The report brims with views like this: “ … [I]f the upheavals of the 1960s have taught us anything, it should be that merely increasing the Gross National Product, the absolute level of government spending, and the mean level of educational attainment will not solve our basic economic, social, and political problems. These problems do not arise because the nation as a whole is poor or ignorant. They arise because the benefits of wealth, power, and knowledge have been unequally distributed and because many Americans believe that these inequalities are unjust. A program which seeks to improve education must therefore focus on inequality, attempting to close the gap between the disadvantaged and the advantaged.”

The authors sorted through a wide array of potential variations on voucher design, and proposed a multi-year “voucher experiment” that would eventually be tried, sort of, in Alum Rock, Calif. Ultimately, the experiment proved a big disappointment; no district agreed to a plan that included private schools. Still, the report suggests the authors wanted a blueprint that could guide many communities, perhaps as part of a federal initiative.

Much about the plan would give today’s choice supporters heartburn, particularly those in conservative and libertarian camps. It is heavy, if not smothering, on regulations for private schools. It’s hard to imagine, for example, that many private schools would participate in a program that required them to set aside up to half of their seats to be filled by lottery.

The point, though, isn’t to quibble about the details of a big, progressive plan for school choice. It’s to show, again, that progressives seriously pushed such a plan. Reading the report is like stepping in and out of “The Matrix.” There’s the endlessly repeated narrative about privatization plots and racist roots, sealing the alternate reality in which policy is debated. Then there’s the real world beyond the distortion.
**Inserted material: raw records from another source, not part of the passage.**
| formula | space group | functional | remark | mixing energy relative to Tl₂InTiCl₆ and K₂InTiCl₆ in the R-3 structure [meV atom⁻¹] |
|---|---|---|---|---|
| rhombohedral KTlInTiCl₆ | No. 146 | DFT (LDA) | doubtful: it includes the strain energy of another functional's geometry | 1.194 |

At the LDA level, Y2VCu3 intermetallic [R-3m, no. 166] shows an average DOS within approximately ±0.2 eV of the Fermi level of 1.044 states/eV per atom, a spin polarisation near the Fermi level of -0.56 % and a maximum local spin moment of 2.416 μB.
At the rev-vdW-DF2 level, Ti3S2Se4 [P-3m1] shows an average DOS within approximately ±0.2 eV of the Fermi level of 0.312 states/eV per atom.
According to HSE06, Nb3Ni intermetallic [Pm-3n, no. 223] has an average DOS within approximately ±0.2 eV of the Fermi level of 0.573 states/eV per atom.
At the WC level, TiAu4 intermetallic [I4/m, no. 87] shows an average DOS within approximately ±0.2 eV of the Fermi level of 0.703 states/eV per atom.
According to r2SCAN+SOC, TaW5Nb2 intermetallic [I4/mmm, no. 139] (cell parameters taken from TaW5Mo2) has an average DOS within approximately ±0.2 eV of the Fermi level of 0.416 states/eV per atom.
At the LDA level, Zr3WIn2C2 [P3m1] shows an average DOS within approximately ±0.2 eV of the Fermi level of 0.358 states/eV per atom.
At the PBEsol level, rock-salt ZrN shows an average DOS within approximately ±0.2 eV of the Fermi level of 0.327 states/eV per atom, an average Fermi velocity of 10.32 10⁵ m/s, a directionally averaged bare plasma frequency of 8.894 eV and a mean ρ0 × λ over crystal directions of 6.623 10⁻¹⁶ Ω m². Measurements on ZrN (Fm-3m) find a plasma energy of 8.07 eV (film, 295 K, Drude-Lorentz fit to published optical spectra).
At the LDA level, Sr2Co2OSe2F2 [I4/mmm, no. 139] (P = 12 GPa) (remark: doubtful) shows an average DOS within approximately ±0.2 eV of the Fermi level of 0.667 states/eV per atom.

DFT results

Within r2SCAN meta-GGA, In<sub>2</sub>SbBi [P-4m2, #115] is found to have an a of 4.701 Å and a c of 6.670 Å.

The (11-20) surface plane of RhNaS<sub>2</sub> [P-3m1, #164] (5.4-Å-thick slab) was studied in DFT (PBEsol), where its electron work function equals 4.5 eV.

The (1 0 0) surface plane of CoSrNa<sub>2</sub>O<sub>4</sub> [I-4, #82] (14.2-Å-thick slab) was studied in r2SCAN meta-GGA, where its electron affinity (EA) equals 4.9 eV.

The (1 1 0) surface plane of CrNb<sub>3</sub> [Fm-3m, #225] (6.7-Å-thick slab) was studied in DFT-LDA (remark: doubtful), where its electronic density of states near the Fermi level (within about 0.2 eV) equals 1.372 states/eV per atom.

Within r2SCAN meta-GGA, the (10-10) surface plane of RhMg<sub>2</sub> [P-62m, #189] (12.9-Å-thick slab) is found to have a specific surface energy of 1.2 J/m2.

Within r²SCAN+SOC, SnAu<sub>4</sub>Y [P4/mmm, #123] is found to have an electronic density of states near the Fermi level (within about 0.4 eV) of 0.340 states/eV per atom.

Within HSE06 hybrid DFT, the (0 0 1) surface plane of RhCa<sub>2</sub>N<sub>2</sub> [I4/mmm, #139] (18.4-Å-thick slab) is found to have an electron work function of 2.4 eV.

Within HSE06+D3(BJ), an atomically thin sheet of GaInSe<sub>3</sub> [Cmc2<sub>1</sub>, #36] (2L) is found to have a calculated minimum direct band gap of 2.067 eV and a directionally averaged hole effective mass (harmonic mean) of 0.583 m0.

Within optB88-vdW, a Cu-on-Ni substitution in Ni<sub>4</sub>TiHf [F-43m, #216] (1 out of 16) is found to have an electronic density of states near the Fermi level (within about 0.4 eV) of 1.112 states/eV per atom.

Neutral interstitial S in defect chalcopyrite mercury thiogallate (calculated in a cell of 35 atoms) was studied in r2SCAN meta-GGA, where its maximum atomic displacement in the host lattice equals 0.760 Å.

Within r²SCAN+rVV10, a Zn-on-Al substitution in Al<sub>4</sub>Fe<sub>2</sub>Sc [I4/mmm, #139] (1 out of 16) (remark: doubtful: it includes the strain energy of another functional's geometry) is found to have a substitution energy E<sub>sub</sub> of 0.2 eV.

Within r2SCAN meta-GGA, AlTaF<sub>5</sub> [C2/m, #12] is found to have a calculated band gap of 0.0 eV.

First-principles data

the gas-phase reaction InMe3(PH3) → InMe3 + PH3 was studied in PBE0-D3(BJ), where its initial-state In-P bond length for the ligand that is lost equals 2.880 Å, its total Wiberg-Mayer bond order to the leaving ligand equals 0.39, its relaxed force constant of the cleaved bond, before cleavage equals 25 N/m, its total Bader charge of the departing ligand in the reactant complex equals 0.09 e and its D_e to unrelaxed fragments equals 44 kJ mol⁻¹.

Calculations on Na solute in NiSi (nickel monosilicide) (space group Pnma) (rich limits set by the pure elements or spontaneous vacancies, ignoring other compounds) with r²SCAN (remark: this method missed its lab check) yield a Ni-rich equilibrium activation enthalpy of diffusion via V_Si, with its most stable site as the zero of energy of 2.17 eV and a Si-rich equilibrium activation enthalpy of diffusion via V_Si, with its most stable site as the zero of energy of 3.12 eV.

With RPBE on r²SCAN geometries, we obtain for Au solute in TiSi₂ (titanium disilicide) (space group Fddd) (rich limits set by the pure elements or spontaneous vacancies, ignoring other compounds) (remark: the same calculation in r2SCAN missed its lab check) a Ti-rich equilibrium activation enthalpy of diffusion via V_Si, with its most stable site as the zero of energy of 1.97 eV and a Si-rich equilibrium activation enthalpy of diffusion via V_Si, with its most stable site as the zero of energy of 2.97 eV.

With PBEsol on r²SCAN geometries, we obtain for dissolved Zn in MoSi2 (space group I4/mmm) (rich limits set by the pure elements or spontaneous vacancies, ignoring other compounds) (remark: the same calculation in r2SCAN missed its lab check; may not be converged with the cell's size; this route is in doubt) a Mo-rich equilibrium activation enthalpy of diffusion via V_Si, with its most stable site as the zero of energy of 2.59 eV and a Si-rich equilibrium activation enthalpy of diffusion via V_Si, with its most stable site as the zero of energy of 3.49 eV.

Calculations on Cu solute in TaSi₂ (tantalum disilicide) (space group P6₂22) (rich limits set by the pure elements or spontaneous vacancies, ignoring other compounds) with optB86b-vdW on r²SCAN geometries (remark: the same calculation in r2SCAN missed its lab check) yield a Ta-rich equilibrium activation enthalpy of diffusion via V_Si, with its most stable site as the zero of energy of 2.39 eV and a Si-rich equilibrium activation enthalpy of diffusion via V_Si, with its most stable site as the zero of energy of 3.07 eV.

Calculations on Pt solute in CoSi₂ (cobalt disilicide) (space group Fm-3m) (rich limits set by the pure elements or spontaneous vacancies, ignoring other compounds) with r²SCAN (remark: this method missed its lab check; this route is in doubt) yield a Co-rich equilibrium activation enthalpy of diffusion via V_Si, with its most stable site as the zero of energy of 3.82 eV and a Si-rich equilibrium activation enthalpy of diffusion via V_Si, with its most stable site as the zero of energy of 5.89 eV.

{"formula": "LaZn₂Al₂", "sg": "P4/mmm", "experiment": "LaZn2Al2 (I4/mmm): volume 20.29 Å³/atom (diffraction)", "xc": "optPBE-vdW", "V/N [Å³/atom]": 20.3}
{"formula": "PtPd₂", "sg": "Cmcm", "case": "cell parameters taken from PtNi₂", "xc": "PET-OMat-S (machine-learned potential)", "lowest optical phonon frequency at Γ (imaginary shown as negative) [cm^-1]": 161.6}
DFT results

MACE-MPA-0 (machine-learned potential) predicts that La$_{6}$C$_{2}$InSb in No. 225 has a bulk modulus K of 56 GPa.

PBEsol predicts that TaPt2S2Se4 in P3m1 has a near-Fermi-level density of states (DOS, window half-width ≈ 0.2 eV) of 0.274 states/eV per atom.

r²SCAN+D3(BJ)-ATM predicts that ordered Mg$_{0.5}$Zn$_{0.5}$La$_{2}$Ag in No. 166 has a volume per atom of 27.8 Å3/atom.

r2SCAN gives InSb in No. 63 (biaxial ε$_{∥}$ = -1%, (010) plane) a longest center-to-vertex distance in the Sb coordination polyhedron of 3.988 Å and a relative change in the (010) interplanar spacing of 0.595 %.

HISS gives C$_{7}$H$_{5}$N in No. 7 a calculated minimum vertical band gap of 4.995 eV and a m$_{h}$* (harmonic average over directions) of 5.445 m0.

HSE06 gives Fe$_{3}$Pb$_{4}$O$_{8}$F in No. 123 (P = 3 GPa) a net magnetic moment μ of 0.94 μB/atom.

G0W0+BSE predicts that CO$_{2}$ in No. 136 (initial structure: P41212) has a binding energy E$_{bind}$ of the lowest momentum-direct exciton of 4.692 eV and an index of refraction at 589 nm (excitons included) of 1.480. In the lab, CO2 (solid, Pa-3) shows a refractive index of 1.41 (at 589 nm).

rMS-RPBEl gives Pt$_{8}$Co$_{2}$Mn in No. 12 a net magnetic moment μ of 0.87 μB/atom.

The 1970 report floats Title I portability, and even portability of federal special education funds (IDEA had not yet been created). Today’s progressives think the idea originated on the right, yet long before it became a conservative cause, it piqued the interest of War on Poverty liberals. The report also discusses choice as a tool for empowering teachers, and the possibility of a new type of school we now call charters.
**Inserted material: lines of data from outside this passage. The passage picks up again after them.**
DFT results

r2SCAN predicts that Ge1 Hf1 Ni1 [F-43m] has a harmonic mean of the directional hole effective masses of 0.481 mₑ, an arithmetic mean of the Voigt and Reuss shear moduli of 93.21 GPa, a Young's modulus (Voigt–Reuss–Hill average) of 234.0 GPa, an elastic stiffness constant C11 of 277.5 GPa and an elastic stiffness constant C12 of 99.95 GPa.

First-principles data

At the HSE level, LiGaS2 [I-42d] shows an E_form of -1.16 eV per atom.

According to GGA-PBEsol, Li₂Cu₂TiS₄ [I-42m] has a bulk modulus K of 46 GPa.

At the SevenNet-0 (machine-learned potential) level, Sr₂Bi₂O₇ [Imma] shows a lowest optical phonon frequency at Γ (imaginary shown as negative) of 53.32 1/cm.

At the HSE level, Mg3TiAg4 [P4/mmm] shows a mean atomic volume of 18.1 A^3/atom.

At the r²SCAN level, Mg₂Cd₄TeSSe₄ [C2/m] shows a maximum phonon frequency at Γ (simulation cell) of 230.3 1/cm.

At the HSE level, Fr2Na3I3Cl2 [Cm] (remark: doubtful) shows a harmonic average of the effective mass of holes over crystal directions of 2.075 mₑ.

At the HSE level, AlInO₃ [P6₃/mmc] shows a theoretical lowest direct bandgap of 3.300 eV.

At the PET-OMAD-S+D3(BJ) (machine-learned potential) level, Mg₂SSe [R-3m] ((0001) in-plane biaxial strain of -0.5%) shows a lowest optical phonon frequency at Γ (imaginary shown as negative) of 147.2 1/cm, a κ_l,avg (300 K) of 8.157 W/(m·K), a κ_lat ⊥ c at 300 K of 7.642 W/(m·K), a κ_L,c(300 K) of 9.186 W/(m·K) and a directionally averaged lattice thermal conductivity at 300 K without isotope scattering of 8.465 W/(m·K).

At the HSE06+D3(BJ) level, ZrSn₂Se₆ [C2/m] shows a mean atomic volume of 24.6 A^3/atom.

At the WC level, zinc telluride (ZnTe) [P6₄22] (remark: without LO-TO splitting) shows a highest phonon wavenumber at q = 0 (without LO–TO splitting) of 202 1/cm. Experiment gives ZnTe (F-43m) a highest zone-centre phonon of 176.8 cm⁻¹ (inelastic neutron scattering at room temperature).

At the GGA-PBEsol level, Ta₃MoGeP₃ [Amm2] shows an E_form of -0.75 eV per atom.

According to GGA-PBEsol, Hf₂RhAu₃ [P4mm] (+1% axial strain in the [110] direction) (remark: without LO-TO splitting) has a highest phonon wavenumber at q = 0 (without LO–TO splitting) of 170 1/cm.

Simulation summary

formula; theory; remark; Cahill–Pohl κ_min at room temperature [W/m-K]; κ_min (Cahill-Pohl, high-T limit) [W/m-K]; P-wave velocity VP [km/s]; S-wave velocity [km/s]
glassy 81TiO2·19Nb2O5; r²SCAN+rVV10; a learned potential made the glass; 1.1; 1.3; 5.82; 3.13
glassy 33.3La2O3·53.3HfO2·13.3PbO; r²SCAN+rVV10; a learned potential made the glass; 0.71; 0.76; 4.17; 2.13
* Nb2AlC MAX phase (space group P63/mmc), Sb substituting for Nb, 1 in 16: DFT (r2SCAN) D(E) averaged from about 0.4 eV below to about 0.4 eV above EF 0.379 states/eV per atom
* tetragonal K₅PtAuO₂ (space group #123): r2SCAN+rVV10 computed width of the largest electronic gap close to EF 1.411 eV, computed electronic gap between occupied and empty levels 0.051 eV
First-principles data

Compound & Case & Theory & Remark & Reaction threshold energy from thermochemistry at 0 K [eV] \\
\hline
the gas-phase dissociative electron attachment e⁻ + ZrCl(OMe) → ZrCl⁻ + OCH3 & - & r2SCAN-D4//ωB97X-D3(BJ) & not checked against measurements; a ground state's spin is unsure & 4.09 \\
gas-phase dissociative electron attachment e⁻ + SbEt → Sb + C2H5⁻ & - & ωB97M-V//ωB97X-D3(BJ) & not checked against measurements & 2.19 \\
gas-phase dissociative ionization e⁻ + Si(nBu)F2 → SiF2⁺ + nBu + 2 e⁻ & - & PBE0-D3(BJ)//ωB97X-D3(BJ) & not checked against measurements & 12.40 \\
the gas-phase dissociative ionization e⁻ + CoMe2 → CoMe⁺ + CH3 + 2 e⁻ & - & B2GP-PLYP-D3(BJ)//ωB97X-D3(BJ) & not checked against measurements & 9.59 \\
dissociative ionization of gaseous AlCl2Br into AlClBr + Cl⁺ + 2 e⁻ by electron impact & - & r2SCAN-D4//ωB97X-D3(BJ) & not checked against measurements & 17.85 \\
dissociative electron attachment to gas-phase SnBrI yielding SnBr⁻ + I & - & ωB97M-V//ωB97X-D3(BJ) & not checked against measurements & 1.19 \\
the gas-phase dissociative electron attachment e⁻ + Ru(CO)3(PH3) → Ru(CO)3⁻ + PH3 & - & PBE0-D3(BJ)//ωB97X-D3(BJ) & not checked against measurements & -0.19 \\
gas-phase ion-pair formation e⁻ + ZnEt(NHtBu) → ZnEt⁻ + NHtBu⁺ (rearranged) + e⁻ & - & B2GP-PLYP-D3(BJ)//ωB97X-D3(BJ) & not checked against measurements & 7.52 \\
dissociative electron attachment to gas-phase SiF$_2$(NH$_2$)$_2$ forming NH$_2$⁻ and SiF$_2$(NH$_2$) & - & r2SCAN-D4//ωB97X-D3(BJ) & not checked against measurements & 4.19 \\
gas-phase dissociative ionization e⁻ + MoO(acac)2 → Mo(acac)2⁺ + O + 2 e⁻ & acac: acetylacetonato & B2GP-PLYP-D3(BJ)//ωB97X-D3(BJ) & not checked against measurements & 12.13 \\
gas-phase dissociative ionization e⁻ + WOCl4(OMe2) → WOCl4⁺ + Me2O + 2 e⁻ & - & PBE0-D3(BJ)//ωB97X-D3(BJ) & not checked against measurements & 10.89 \\
gas-phase dissociative electron attachment e⁻ + Hthd → (CH3)3CC(OH)CHCO + tBu⁻ & parent molecule: 2,2,6,6-tetramethyl-3,5-heptanedione (enol) & B2GP-PLYP-D3(BJ)//ωB97X-D3(BJ) & not checked against measurements & 3.64 \\
the gas-phase dissociative electron attachment e⁻ + Rh(CO)(CNMe) → Rh(CO)⁻ + CNMe & CNMe: methyl isocyanide & ωB97M-V//ωB97X-D3(BJ) & not checked against measurements; unsure, as CCSD(T) disagrees & 0.81 \\
Ni(CO)$_2$(N$_2$)⁺ + CO + 2e⁻ channel in electron ionization of gas-phase Ni(CO)$_3$(N$_2$) & - & PBE0-D3(BJ)//ωB97X-D3(BJ) & not checked against measurements; the double hybrid and the other functionals disagree & 8.64 \\
dissociative (e,2e) reaction of gas-phase NbH$_5$ leading to atomic H and rearranged NbH$_4$⁺ & - & CCSD(T)//ωB97X-D3(BJ) & not checked against measurements & 10.16 \\
gas-phase ion-pair production with cation rearrangement (e⁻ + TiH$_3$ → TiH$_2$⁺ + H⁻ + e⁻) & - & CCSD(T)//ωB97X-D3(BJ) & not checked against measurements & 9.04 \\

First-principles data

orthorhombic Ti2SrPbO6 in Amm2
functional: r2SCAN
mean electron effective mass: 0.80 m_e

orthorhombic In2BP2As in Imm2
functional: PBE
bulk modulus: 73 GPa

HSE06 hybrid DFT run on WMoS4, atomically thin sheet finished: electron affinity = 4.0 eV
r2SCAN meta-GGA run on Ga3Al3As5Sb (P3m1), neutral Ga vacancy (V_Ga) (next to 3 As and 1 Sb), simulation box of 48 atoms finished: mean outward shift of the defect site's first shell of neighbours = -0.229 Å, largest shift of a host atom = 0.477 Å
r2SCAN meta-GGA run on Ga3NSb2 (I-4m2) finished: volume = 22 Å³ per atom
GGA-PBEsol run on covellite CuS (P63/mmc), Sb substituting for Cu (3-fold site), 16.7% Sb (remark: doubtful: the cell's symmetry or starting geometry may have kept it from a lower structure) finished: density of states within about 0.4 eV of the Fermi level = 0.446 states/eV per atom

It’s also important to note, given the specter of racial re-segregation promoted by some choice opponents, that the report’s authors acknowledged the concern – and still said “forward.” The report was written while federal courts were knocking down attempts by Southern segregationists to use vouchers to bypass Brown v. Board of Education. (The U.S. Supreme Court weighed in here and here.) The authors saw good reason to remain vigilant, but also saw good reason to expand options for disadvantaged students:

“ … [W]e can ensure integration and equitable resource allocation in education without having the state operate 90 percent of the nation’s schools. It would be perfectly possible to create a competitive market and then regulate it in such a way as to prevent segregation, ensure an equitable allocation of resources, and give every family a truly equal chance of getting what it wants from the system.”